In this article we will be discussing the research paper on text classficiation using label names. The research paper is titled: Text Classification Using Label Names Only: A Language Model Self-Training Approach and it is published in the Conference on Empirical Methods in Natural Language Processing 2020. The research paper is available here

So far, text classification has seen a huge succes in the NLP domain with the help of huge chunks of labelled data that is fed on to the models for training purposes. Recently, Semi Supervised learning has boomed using abundant unlabelled data and a smaller amount of labelled data. But when the number of classes are huge, it becomes a tedious task for the domain experts.

In this paper, the authors propose a approach in text classfication where a pretrained language model would be used to identify the category from unlabeled data and then train itself using the self training approach.

LOTClass

The authors propose a new method called LOTClass which stands for Label Only Text Classification.

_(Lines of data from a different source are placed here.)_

{"formula": "Hf4BaO9(10-10) slab", "sg": "#150", "case": "from the bulk band edges", "xc": "ML-r2SCAN meta-GGA", "ionization energy [eV]": 6.76}
{"formula": "Pd2BaTe4(0 0 1) slab", "sg": "#11", "case": "from the bulk band edges", "xc": "ML-HSE06 hybrid DFT", "ionization energy [eV]": 3.57}
{"formula": "Mg16Bi6O25(1 0 1) slab", "sg": "#12", "case": "from the bulk band edges", "xc": "ML-HSE06 hybrid DFT", "ionization energy [eV]": 5.11}
{"formula": "Ni3B2O6 kotoite(0 1 1) slab", "case": "from the bulk band edges", "xc": "ML-r2SCAN meta-GGA", "ionization energy [eV]": 6.21}
{"formula": "In4Zn6RaSiP2O20(0001) slab", "sg": "#143", "case": "from the bulk band edges", "xc": "ML-HSE06 hybrid DFT", "ionization energy [eV]": 7.15}
{"formula": "PbCaO2", "sg": "R-3m", "case": "(10-14) surface, from the bulk band edges", "xc": "ML-HSE06 hybrid DFT", "ionization energy [eV]": 4.48}
{"formula": "UMnO4(1 1 0) slab", "sg": "#12", "case": "from the bulk band edges", "xc": "ML-HSE06 hybrid DFT", "ionization energy [eV]": 5.96}
{"formula": "ErO3H3(11-20) slab", "sg": "#176", "case": "from the bulk band edges", "xc": "ML-HSE06 hybrid DFT", "remark": "4f levels left out", "ionization energy [eV]": 6.49}
{"formula": "SrBa5Te6(2 0 1) slab", "sg": "#12", "case": "from the bulk band edges", "xc": "ML-HSE06 hybrid DFT", "ionization energy [eV]": 4.73}
{"formula": "SrSe2(0 0 1) slab", "sg": "#15", "case": "from the bulk band edges", "xc": "ML-HSE06 hybrid DFT", "ionization energy [eV]": 4.95}
{"formula": "Al2Ca2SiTe7(0 0 1) slab", "sg": "#4", "case": "from the bulk band edges", "xc": "ML-r2SCAN meta-GGA", "ionization energy [eV]": 5.55}
{"formula": "TlNaS2(11-23) slab", "sg": "#166", "case": "from the bulk band edges", "xc": "ML-r2SCAN meta-GGA", "ionization energy [eV]": 5.51}
{"formula": "CuSrF4(0 1 0) slab", "sg": "#36", "case": "from the bulk band edges", "xc": "ML-r2SCAN meta-GGA", "ionization energy [eV]": 6.42}
{"formula": "CsCdHfF7", "sg": "Cmcm", "case": "(001) surface, from the bulk band edges", "xc": "ML-HSE06 hybrid DFT", "ionization energy [eV]": 9.59}
{"formula": "BaSbF5", "sg": "Pbcm", "case": "(011) surface, from the bulk band edges", "xc": "ML-HSE06 hybrid DFT", "ionization energy [eV]": 7.46}
{"formula": "CaS(1 0 0) slab", "sg": "#225", "case": "from the bulk band edges", "xc": "ML-HSE06 hybrid DFT", "ionization energy [eV]": 5.40}
{"formula": "V2ZnO6(1 1 0) slab", "sg": "#12", "case": "from the bulk band edges", "xc": "ML-HSE06 hybrid DFT", "ionization energy [eV]": 9.03}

The method is built on three main components:

  • Creating a category vocabulary for each class
  • Model collects category indicative words from unlabeled data to train itself for having a contextualized understanding of the category.
  • Generalizing the model on the entire unlabeled data using self training.

The below three sections will give a brief overview of how the authors deal with each of these components and it wonderful to see such a novel work in this field.

Category Understanding via Label Name Replacement

Humans have the tendency to understand the semantics of a label name with the help of other keywords in its associated category. In the paper the author uses BERT to see what words can replace the label name under most context. Accordingly, the top-50 words show most context with the label name. However, the author uses the top-100 words to create the category vocabulary of each class.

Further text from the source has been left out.